In the realm of cybersecurity, Northern Ireland’s leading authority, Vertical Structure, has emerged as a beacon of hope for local charitable organisations seeking to bolster their digital defenses. Through the UK government’s latest cybersecurity initiative, Cyber Essentials Plus, dozens of charitable organisations in Northern Ireland have benefited from Vertical Structure’s expertise.

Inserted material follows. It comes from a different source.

DFT results

At the DFT-r2SCAN level, In5Ga2P4As3 (space group Cm) shows a lattice constant a of 18.07 Å, a lattice constant b of 4.140 Å and a lattice constant c of 10.16 Å.
At the DFT-r2SCAN level, a substitutional hafnium impurity at the copper site in stannite-type Cu2HgGeS4 (on 1 of 8 sublattice sites) shows a lattice constant a of 5.523 Å, a lattice constant c of 10.95 Å, a mean distance from the doped site to its 4 nearest neighbours of 2.416 Å and a change in volume per atom of 4.809 %.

Simulation summary

HSE06 predicts that Na2InUBr8 (space group #10) has a calculated band gap of 1.15 eV.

Charities may not traditionally be perceived as prime targets for cyberattacks, yet a 2022 report from the National Cyber Security Centre (NCSC) revealed that 30% of UK charities fell victim to cyberattacks in the past year. These attacks had significant consequences, with 38% impacting services and 19% leading to negative outcomes. Considering that the UK boasts 200,000 registered charities with a collective annual income of £100 billion, the vulnerability of this sector to cyber threats becomes evident.

As cybercriminals increasingly shift their focus away from large enterprises, they are turning their attention to smaller, more susceptible organisations like charities. This shift underscores the critical need for the charitable sector to fortify its defenses against cyber threats.

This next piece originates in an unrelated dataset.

[transition-state theory on r2SCAN+rVV10 (no better than guessing on published processes)] bare Cu(111) versus methylated amorphous SiO2 (a model of SiOCH), with 2.8 Si-CH3 and 1.4 OH per nm², initial uptake of bis(ethylcyclopentadienyl)ruthenium after the inhibitor 1,3-dimethylimidazol-2-ylidene (100 Pa; a layer with a one-molecule gap in each cell wherever it stays), precursor at 10 Pa (remark: this method missed its lab check on sticking probabilities; first steps on ideal surfaces, not a film's selectivity; one patch of a glass that a learned potential made; the limits are for a further step that takes 1 s or no time; the slab may have a lower form; this approach missed its lab check on selectivity; uptake on Cu(111) is rough; uptake on SiOCH may be too high): lower bound on the uptake rate on Cu(111) relative to that on SiOCH at 150 °C, as log10 = 6.1, upper estimate of log10 of the uptake rate on Cu(111) relative to SiOCH at 150 °C = 10.0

The Northern Ireland Council for Voluntary Action (NICVA), a prominent advocate for the nonprofit sector, has long recognised cybersecurity as a governance priority. NICVA actively promotes resource-sharing to empower charities in enhancing their cybersecurity posture.

Sandra Bailie from NICVA explained, “Cyber Security is a major risk for charities in Northern Ireland and working in partnership with experts NICVA provides the sector with the help and support they need to improve their cyber security and reduce their risks. We work closely with The NI Cyber Security Centre, signposting to their resources and delivering training and Vertical Structure has provided practical support to many of our members.”

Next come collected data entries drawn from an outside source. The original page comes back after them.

Calculated properties

Mn5NiRhPd (space group Immm) / r²SCAN / bulk modulus B 128 GPa
RbPbI3 (space group Pnma) / r2SCAN+rVV10 / bulk modulus B 17 GPa
Te3O8 (space group C2) / r2SCAN+rVV10 / bulk modulus B 95 GPa
palladium(II) fluoride (PdF2) (space group Pbcn) / r²SCAN / bulk modulus B 92 GPa
LiTmS2 (space group R-3m) / PBE / bulk modulus B 50 GPa
SmAlO3 (space group Pnma) / PBE / bulk modulus B 179 GPa [experiment: bulk modulus 198 GPa (perovskite, isotropic aggregate)]
LiClO4 (space group I-4) / r²SCAN / bulk modulus B 8 GPa
ZrMoP (space group P-62m) / r²SCAN / bulk modulus B 206 GPa
AlB2-type magnesium diboride (space group P6/mmm) / r²SCAN / bulk modulus B 153 GPa [experiment: bulk modulus 143.9 GPa (ceramic, resonant ultrasound spectroscopy)]
SrGa4 (space group I4/mmm) / r2SCAN+rVV10 / bulk modulus B 61 GPa
YAlB4 (space group Pbam) / r²SCAN / bulk modulus B 182 GPa
Re6OsPd (space group P-6m2) / r²SCAN / bulk modulus B 366 GPa
LiAlGeO4 (space group Imma) / r²SCAN / bulk modulus B 189 GPa
CaSiP2 (space group Fdd2) / r2SCAN+rVV10 / bulk modulus B 65 GPa
Y2ScH3Te3 (space group P63/mmc) / r2SCAN+rVV10 / bulk modulus B 76 GPa
La2CuCoO6 (space group R-3) / r²SCAN / bulk modulus B 183 GPa
NaTa(BO3)2 (space group R-3) / r²SCAN / bulk modulus B 66 GPa
RbAgO2 (space group Cmcm) / r²SCAN / bulk modulus B 32 GPa
KZrVF7 (space group Pnna) / r2SCAN+U / bulk modulus B 41 GPa
CuAl2-type dimolybdenum boride, spin-restricted / r²SCAN / bulk modulus B 305 GPa [experiment: Mo2B (I4/mcm): bulk modulus 310 GPa (powder, XRD in a diamond anvil cell to 40 GPa)]
La3Ir7B2 (space group R-3m) / r²SCAN / bulk modulus B 197 GPa
Ta2ReB3 (space group Cmcm) / PBE / bulk modulus B 309 GPa
Gd4W4Os11 (space group R-3m) / r²SCAN / bulk modulus B 253 GPa
YZrRh2 (space group Fm-3m) / r²SCAN / bulk modulus B 142 GPa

In 2022, the UK government’s National Cyber Security Centre (NCSC), operating under GCHQ, introduced a funding initiative called Cyber Essentials Plus. Its primary aim is to assist UK organisations in elevating their cybersecurity defenses and safeguarding against common cyber threats.

Lorraine McCafferty, Head of the NI Cyber Security Centre (NICSC), which provides funding for the initiative, stated, “The NICSC is committed to supporting the NCSC National CE+ Funded programme and ensuring access to ring-fenced funded spaces for N.Ireland organisations. In 2022/23, NICSC supported 30+ N.Ireland charities to secure CE/CE+ funding and we will continue to provide N.Ireland charities with the opportunity to avail of CE/CE+ funding for 2023/24. NICSC highly recommend the CE+ scheme as an exemplar approach to helping protect your organisation against cyber attack.”

Being a fully funded scheme, Cyber Essentials Plus allows charitable organisations to attain certification without straining their already limited budgets. For organisations that typically operate with tight financial constraints, cybersecurity can often take a back seat. This funding initiative serves as a lifeline for the sector, enabling charities to stay ahead of cyber threats.

Furthermore, having an experienced certification body like Vertical Structure as a guiding partner throughout the certification process transforms what could be a daunting experience into a positive one.

Joanne Madine, Office Manager at Bolster Community, attested to this, saying, “Vertical Structure guided us through what could have been a very time-consuming process, we had Cyber Essentials implemented in a matter of months with next to no downtime on our end.”

As an accredited service provider for Cyber Essentials, Vertical Structure has collaborated with over 35 Northern Ireland charities, securing funding and expertly navigating them through the certification process, achieving remarkable success.

Simon Whittaker, CEO at Vertical Structure, expressed his satisfaction, stating, “Working with local charitable organisations under this scheme has been hugely rewarding for us all. All too often, we see cyber security being deprioritised due to a lack of funds. This scheme has countered that issue and ignited huge interest from charities across Northern Ireland.”

While the initial scheme has concluded, there remains a similar opportunity in 2023/24 for charities with fewer than 50 employees based in Northern Ireland to enhance their cybersecurity defenses.